Professor Salah Hassan
Mondays and Wednesdays 10:20-11:40pm
Professor William Johnsen
Tuesdays and Thursdays 12:40-2:00pm

Professor Jyotsna Singh
Tuesdays and Thursdays 3:00-4:20pm 

Professor Kathleen Fitzpatrick
Tuesdays and Thursdays 3:00-4:20pm

Focus: The class will explore the origins and evolution of digital modes of representation and communication and will dig into contemporary issues of identity, community, labor, and the like, with readings in a variety of critical and theoretical texts as well as more direct study of digital media texts, platforms, and networks.

Professor Ned Watts
Tuesdays and Thursdays 10:20-11:40pm

Focus: The old canon of sermons, conversion narratives and political tracts has long been displaced by captivity narratives, mystery novels, and stories that push the boundaries of race and gender. In this seminar, we will study the revitalization of this vital period in American literature.

Professor Salah Hassan
Mondays and Wednesdays 8:30-9:50pm

Offered in conjunction with GSAH 414

This course will cover Arab American literature from its beginnings in the late 19th century and early 20th century to the present. Readings will include a range of works across the genres by some of the first Arab immigrant authors to write in English, such as Gibran and Rihani, as well as works by contemporary Arab American authors, such as Laila Lalami, Rabih Alameddine and Omar al Akkad. The course will also include works of non-fiction that provide a context for understanding the history of Arab presence in the US.

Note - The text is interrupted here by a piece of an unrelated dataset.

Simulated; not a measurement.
{"material": "TiTe on 6H-SiC(000-1)", "family": "contacts to silicon carbide", "design": {"semiconductor": "6H-SiC", "face": "(000-1)", "contact": "TiTe"}, "name": "TiTe on 6H-SiC(000-1)", "semiconductor": "6H-SiC", "semiconductor_face": "(000-1)", "contact": "TiTe", "contact_structure": "relaxed from COD 1539681", "contact_space_group": "P6_3/mmc", "spin": "none, so any magnetic order is left out", "terminating_element": null, "segregated_element": null, "method": "Periodic cells of alternating semiconductor and contact, each with two interfaces and its own orientation of the contact, which takes the strain. The learned potential PET-MAD chose each cell's endings and arrangement. Our DFT code then relaxed all but the semiconductor's middle in r²SCAN (PAW, 480 eV). A barrier joins r²SCAN's Fermi level to the bulk's HSE06 band edges through the electrostatic potential in that middle, with spin–orbit coupling in the valence edge. It is the named face's, and the interface energy is the mean of that face's and the opposite one's. The interface energy is against the bulk semiconductor and the strained contact, whose strain energy is the learned potential's, at the chemical potentials given, which are in the middle of any range that is left free, and against the pure element for any added atoms. That with no reservoir has each cell at the potentials that favour it least, of those that the two crystals allow. A relaxation has settled once its forces are under 0.12 eV/Å and the next step promises under 0.03 eV, or once they are under 0.35 eV/Å and two steps have gained under 0.03 eV.", "check_against_measurements": {"summary": "This method failed its comparison with measurements on such contacts. Against 8 published barriers of cleanly laid or reacted contacts on bare 6H-SiC, it was 0.39 eV off (root mean square), and 0.18 eV too high on average. Seven more, on oxygen-covered 3C-SiC, were 0.71 eV too low. Over all 15, the difference between two contacts was 0.51 eV off, which is worse than the 0.41 eV of predicting none, and had the right sign in only 12 of 23 pairs that differ by 0.2 eV or more. Most compounds, and interface energies, are unchecked. The calculated gaps are 0.11 to 0.14 eV under the measured ones in Hara's thesis (Kyoto University). So these values are this method's, and aren't known to be a real contact's.", "properties": {}}, "notes": ["with one cell, the barrier is that of the arrangement found, and another search could give a different one", "on this polar face the barrier is rough, as the potential's slope in the semiconductor's middle is followed in a straight line to the face", "every interface is clean and at 0 K; the search lets the outer 3 to 4 Å of each crystal mix, which for a reactive metal can take up most or all of the contact, as that may be only 11 Å thick", "the search is short and can miss the lowest arrangement, and the barriers have no image lowering or band bending", "the k-mesh is shifted to leave out the zone's centre, so states at a band's very edge aren't sampled; a negative barrier means that the Fermi level lies in the band, and its size is rough", "VASP supplied the band edges' small steps from the k-mesh to the true extrema, and the spin–orbit shift", "the search could add or remove outer atoms, so the element that meets the contact needn't be the one that usually ends this face"], "electron_barrier_eV": 0.47, "hole_barrier_eV": 2.44, "hse06_band_gap_eV": 2.91, "interface_energy_J_per_m2": 1.48, "interface_energy_with_no_reservoir_J_per_m2": 2.59, "values_are": "means over the cells", "cells_without_a_result": 0, "barrier_standard_error_eV": 0.27, "barrier_standard_error_is": "from the 0.27 eV by which such a contact's cells usually scatter", "chemical_potentials_against_the_elements_eV": {"Si": -0.36, "C": -0.36, "Ti": -0.69, "Te": -0.69}, "cells": [{"contact_face": "(0001)", "contact_strains_percent": [-4.1, -4.1], "area_angstrom2": 32.8, "formula": "C35Si32Te9Ti14", "electron_barrier_eV": 0.47, "hole_barrier_eV": 2.44, "interface_energy_J_per_m2": 1.48, "rough_electron_barrier_at_the_opposite_face_eV": 0.87, "k_mesh": [6, 6, 1], "largest_force_eV_per_angstrom": 0.082, "relaxation_settled": true, "thickest_mixed_layer_angstrom": 0.1, "contact_atoms": 23, "contact_atoms_over_3.6_angstrom_from_the_semiconductors": 13, "structure_from_the_learned_potential": {"lattice_angstrom": [[6.153, 0.0, 0.0], [3.077, 5.329, 0.0], [0.475, 0.954, 34.404]], "species": ["Te", "Te", "Te", "Ti", "Ti", "Ti", "C", "C", "C", "Ti", "Si", "Si", "Si", "Si", "C", "C", "C", "C", "Si", "Si", "Si", "Si", "C", "C", "C", "C", "Si", "Si", "Si", "Si", "C", "C", "C", "C", "Si", "Si", "Si", "Si", "C", "C", "C", "C", "Si", "Si", "Si", "Si", "C", "C", "C", "C", "Si", "Si", "Si", "Si", "C", "C", "C", "C", "Si", "Si", "Si", "Si", "C", "C", "C", "C", "Si", "Si", "Si", "Si", "C", "C", "C", "C", "Ti", "Ti", "Ti", "Ti", "Te", "Te", "Te", "Ti", "Ti", "Ti", "Te", "Te", "Te", "Ti", "Ti", "Ti"], "cartesian_positions_angstrom": [[5.626, 2.513, -12.844], [2.649, 0.828, -12.85], [2.571, 4.472, -12.704], [4.863, 4.153, -10.79], [7.513, 2.63, -10.789], [3.449, 1.112, -10.189], [1.396, 0.756, -9.813], [3.262, 3.149, -9.782], [6.618, 4.135, -9.763], [8.772, 5.114, -9.719], [6.255, 3.664, -7.938], [1.506, 0.874, -7.917], [3.129, 3.384, -7.891], [4.581, 0.956, -7.792], [3.042, 5.258, -7.338], [1.534, 2.636, -7.249], [4.726, 2.723, -7.22], [3.049, 0.051, -7.191], [-0.016, -0.024, -5.384], [1.533, 2.656, -5.355], [6.141, 5.345, -5.325], [4.65, 2.686, -5.338], [4.621, 0.894, -4.731], [6.171, 3.566, -4.706], [1.512, 0.881, -4.726], [3.08, 3.543, -4.734], [4.615, 0.888, -2.831], [6.153, 3.553, -2.831], [1.538, 0.888, -2.831], [3.077, 3.553, -2.831], [3.077, 1.776, -2.204], [4.615, 4.441, -2.204], [6.153, 1.776, -2.204], [7.692, 4.441, -2.204], [3.077, 1.776, -0.317], [4.615, 4.441, -0.317], [6.153, 1.776, -0.317], [7.692, 4.441, -0.317], [0.0, 0.0, 0.307], [1.538, 2.664, 0.307], [6.153, 5.329, 0.307], [4.615, 2.664, 0.307], [0.0, 0.0, 2.2], [1.538, 2.664, 2.2], [6.153, 5.329, 2.2], [4.615, 2.664, 2.2], [3.077, 1.776, 2.831], [4.615, 4.441, 2.831], [6.153, 1.776, 2.831], [7.692, 4.441, 2.831], [3.077, 1.774, 4.712], [4.615, 4.439, 4.712], [6.153, 1.774, 4.712], [7.691, 4.438, 4.712], [4.615, 0.886, 5.348], [6.153, 3.55, 5.35], [1.539, 0.886, 5.348], [3.077, 3.55, 5.348], [6.153, 3.55, 7.221], [1.538, 0.885, 7.22], [4.614, 0.885, 7.221], [3.076, 3.549, 7.22], [-0.0, -0.003, 7.85], [1.539, 2.661, 7.855], [3.076, -0.002, 7.856], [4.614, 2.661, 7.856], [0.003, -0.004, 9.724], [7.681, 2.667, 9.731], [6.156, 5.311, 9.731], [4.629, 2.669, 9.732], [6.155, 3.55, 10.397], [4.622, 0.879, 10.403], [3.081, 3.556, 10.403], [1.534, 0.883, 10.403], [3.077, 1.773, 11.794], [7.737, 4.424, 11.954], [6.123, 1.739, 11.949], [4.605, 4.484, 11.959], [6.148, 3.543, 14.128], [3.067, 5.33, 14.153], [3.075, 1.771, 14.426], [5.197, 1.774, 16.112], [2.006, 3.611, 16.096], [5.077, 5.261, 16.096], [4.065, 0.001, 17.929], [1.059, 1.786, 17.942], [4.085, 3.535, 17.94], [5.15, 1.718, 19.737], [2.064, 3.631, 19.815], [5.069, 5.312, 19.814]]}, "structure_relaxed_in_r2scan": {"lattice_angstrom": [[6.153, 0.0, 0.0], [3.077, 5.329, 0.0], [0.454, 0.915, 34.425]], "species": ["Te", "Te", "Te", "Ti", "Ti", "Ti", "C", "C", "C", "Ti", "Si", "Si", "Si", "Si", "C", "C", "C", "C", "Si", "Si", "Si", "Si", "C", "C", "C", "C", "Si", "Si", "Si", "Si", "C", "C", "C", "C", "Si", "Si", "Si", "Si", "C", "C", "C", "C", "Si", "Si", "Si", "Si", "C", "C", "C", "C", "Si", "Si", "Si", "Si", "C", "C", "C", "C", "Si", "Si", "Si", "Si", "C", "C", "C", "C", "Si", "Si", "Si", "Si", "C", "C", "C", "C", "Ti", "Ti", "Ti", "Ti", "Te", "Te", "Te", "Ti", "Ti", "Ti", "Te", "Te", "Te", "Ti", "Ti", "Ti"], "cartesian_positions_angstrom": [[5.648, 2.567, -12.849], [2.666, 0.866, -12.884], [2.587, 4.506, -12.703], [4.874, 4.156, -10.761], [7.542, 2.641, -10.754], [3.437, 1.057, -10.227], [1.408, 0.738, -9.815], [3.269, 3.128, -9.801], [6.623, 4.102, -9.725], [8.757, 5.092, -9.718], [6.253, 3.652, -7.918], [1.513, 0.867, -7.921], [3.139, 3.392, -7.89], [4.578, 0.963, -7.825], [3.042, 5.263, -7.33], [1.547, 2.631, -7.248], [4.72, 2.717, -7.216], [3.053, 0.05, -7.19], [-0.016, -0.022, -5.381], [1.537, 2.653, -5.357], [6.14, 5.346, -5.329], [4.648, 2.685, -5.338], [4.62, 0.894, -4.726], [6.172, 3.565, -4.703], [1.514, 0.881, -4.72], [3.079, 3.544, -4.727], [4.615, 0.888, -2.831], [6.153, 3.553, -2.831], [1.538, 0.888, -2.831], [3.077, 3.553, -2.831], [3.077, 1.776, -2.204], [4.615, 4.441, -2.204], [6.153, 1.776, -2.204], [7.692, 4.441, -2.204], [3.077, 1.776, -0.317], [4.615, 4.441, -0.317], [6.153, 1.776, -0.317], [7.692, 4.441, -0.317], [0.0, 0.0, 0.307], [1.538, 2.664, 0.307], [6.153, 5.329, 0.307], [4.615, 2.664, 0.307], [0.0, 0.0, 2.2], [1.538, 2.664, 2.2], [6.153, 5.329, 2.2], [4.615, 2.664, 2.2], [3.077, 1.776, 2.831], [4.615, 4.441, 2.831], [6.153, 1.776, 2.831], [7.692, 4.441, 2.831], [3.077, 1.776, 4.716], [4.615, 4.44, 4.717], [6.154, 1.775, 4.717], [7.693, 4.44, 4.717], [4.615, 0.888, 5.348], [6.154, 3.552, 5.347], [1.539, 0.888, 5.348], [3.078, 3.551, 5.348], [6.155, 3.551, 7.231], [1.539, 0.886, 7.234], [4.617, 0.886, 7.234], [3.078, 3.552, 7.233], [0.001, -0.002, 7.853], [1.539, 2.664, 7.857], [3.078, -0.002, 7.858], [4.617, 2.662, 7.858], [0.001, -0.003, 9.739], [7.686, 2.669, 9.743], [6.154, 5.316, 9.744], [4.627, 2.667, 9.744], [6.155, 3.551, 10.397], [4.617, 0.879, 10.38], [3.084, 3.553, 10.38], [1.535, 0.889, 10.377], [3.076, 1.774, 11.798], [7.737, 4.426, 11.91], [6.13, 1.742, 11.899], [4.604, 4.485, 11.908], [6.147, 3.546, 14.099], [3.071, 5.334, 14.112], [3.072, 1.78, 14.478], [5.206, 1.779, 16.123], [1.99, 3.642, 16.099], [5.074, 5.243, 16.098], [4.062, 0.014, 17.939], [1.064, 1.785, 17.949], [4.072, 3.538, 17.946], [5.159, 1.734, 19.746], [2.058, 3.634, 19.834], [5.061, 5.301, 19.83]]}}], "notes_on_the_results": {"notes": ["the search could add or remove atoms at the chemical potentials given, as if from a reservoir, and the interface energy includes what that gained; had the two crystals been their only source, with pure elements left over, the same cells would give 2.59 J/m², or less if those elements reacted in turn"]}, "run_times": ["structure search with the learned potential PET-MAD (90 atoms): 559 s on 16 vCPUs (AMD EPYC).", "r²SCAN relaxation in our DFT code (90 atoms): 160 s on 16 vCPUs (Intel Xeon).", "r²SCAN single point in our DFT code (90 atoms): 337 s on 16 vCPUs (Intel Xeon)."]}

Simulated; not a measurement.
{"formula": "LiAgPtF6", "space_group": "P-31c", "property": "refractive index and optical absorption", "method": {"name": "r²SCAN by independent particles, moved to HSE06's gap, without excitons, local fields, phonons or spin–orbit coupling", "program": "dft", "known_error": "In our tests on 54 crystals with direct gaps over 1.2 eV, it missed the refractive index measured below the gap by 3% on average, while Abbe numbers were about a quarter too high, and absorption near the edge was often only half the measured."}, "notes": ["If p, d or f levels of Pt form a band edge, spin–orbit coupling mixes them, which can brighten a weak or forbidden transition, though not one that parity forbids.", "If this gap lies between the filled and the empty d levels of Pt, excitations within that shell can absorb light far below it.", "The onsets share the error of HSE06's gap. We have no test on such crystals, and in our tests on nine compounds of Pd, Pt or Ir without moments, none an oxide, fluoride or chloride, HSE06 missed the measured gap by 0.3 eV on average, either way.", "Coordinates of k are in the reciprocal axes of the conventional cell.", "The remaining notes are on the crystal's structure and ground state.", "r²SCAN puts Cu's and Ag's filled d levels too high, so such a compound's gap is typically 1 to 2 eV too narrow, and can close."], "values": {"refractive_index_at_long_wavelengths": 1.75, "electronic_permittivity": 3.07, "refractive_index_at_589_nm": 1.82, "refractive_index_at_589_nm_by_polarisation": {"across c": 1.81, "along c": 1.84}, "birefringence_at_long_wavelengths": 0.017, "birefringence_at_589_nm": 0.033, "abbe_number": 12, "onset_of_direct_absorption_at_1_per_μm_eV": 3.63, "onset_above_band_gap_eV": 0.09, "onset_of_direct_absorption_at_10_per_μm_eV": 3.69, "direct_absorption_at_589_nm_per_μm": 0, "efficiency_of_an_ideal_solar_cell_0.5_μm_thick_by_direct_absorption_percent": 0.8}, "structure": {"cell": {"a": 5.208, "c": 10.461}, "sites": [["Li", "2c", "1/3", "2/3", 0.25], ["Ag", "2b", 0, 0, 0], ["Pt", "2d", "2/3", "1/3", 0.25], ["F", "12i", 0.0118, 0.3619, 0.6475]], "relaxed_in": "r²SCAN", "starting_structure": "a calculated one from the Alexandria database"}, "ground_state": {"method": "r²SCAN", "program": "dft", "energy_above_hull_meV_per_atom": 10, "magnetic_order": "none"}, "notes_on_the_results": {"notes": ["Every transition is moved up by 1.46 eV, which makes the least direct gap 3.60 eV, as in HSE06. The band gap in HSE06 is 3.55 eV, and without phonons nothing is absorbed between the two.", "The transition across r²SCAN's least direct gap, at a point near k = (0.5, −0.25, 0.42), is forbidden or nearly so: its Kane energy 2|p|²/m is under 0.01 eV. No transition at that point up to 3.0 eV higher has a mean Kane energy of 1 eV. But absorption is strong just above that gap, so the transition across the least direct gap doesn't describe the edge.", "The polarisations' onsets lie close together: their spread, from where one reaches 1 per μm to where all do, is 0.03 eV.", "Up to 11 eV, the mean ε₂, smoothed by 0.1 eV, has 5 peaks, of which the lowest in energy and the most prominent are 5.9 at 3.9 eV, 1.8 at 4.7 eV, 3.4 at 8.0 eV and 7.1 at 8.8 eV."]}, "run_times": {"this_property": ["HSE06 single point with band energies (18 atoms, 48 k-points, bands at 4 k-points): 23 s on 16 vCPUs (AMD EPYC).", "r²SCAN single point with independent-particle optics (18 atoms, 75 k-points, 146 bands, k·p interpolation between the k-points): 74 s on 4 vCPUs (Intel Xeon).", "r²SCAN single point with independent-particle optics (18 atoms, 75 k-points, 1 k-point for the optics, 36 empty bands): 11 s on 4 vCPUs (AMD EPYC).", "Together these used 12 vCPU-minutes."]}}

Professor Julian Chambliss
Mondays and Wednesdays 3:00-4:20pm

Focus: The relationship between science fiction and high tech culture has garnered increasing attention as we debate contemporary technoculture impact on everyday life. Has technology failed or realized the science fiction vision that inspired it? In this course, we will chart the rise of contemporary technoculture in the United States from its roots in 1970s counterculture. From the Whole Earth Manual and Hacker’s Crackdown to John Brunner’s The Shockwave Rider and Vernor Ving’s True Names, the ideology that defines cyberculture in the United States has always been intimately intertwined with an ideology of resistance, liberation, and autonomy rooted in a narrow vision of identity and experience.

Professor Steve Arch
Mondays and Wednesdays 10:20-12:10
 
This course asks why the gothic mode has been so useful for writers working in North America. We will analyze examples of gothic fiction, poetry, drama, and film from New England, Canada, the South, the Midwest, the Caribbean, and Mexico. Writers like Nathaniel Hawthorne, Margaret Atwood, Carson McCullers, Toni Morrison, Mayra Montero, and Carlos Fuentes were writing in very different regional, national, and cultural contexts, yet each turned to the gothic to grapple with questions of identity, history, and knowledge. We could think about this question historically, tracking the emergence, development, and evolution of the gothic, starting perhaps with Charles Brockden Brown in New England ca 1800 or starting with the gothic colonial reverberations in the Bronte’s fictions in the 1840s. Instead, we are going to move through geographic space and track the aesthetic of the gothic mode, persistently asking why and how it inspired writers in such varied and different locales as Toronto, Georgia, Haiti, and Mexico City. Critical readings will introduce students to different theories about the gothic: queer, ecocritical, postcolonial, global, etc. Students will write short scaffolding assignments, and one long project.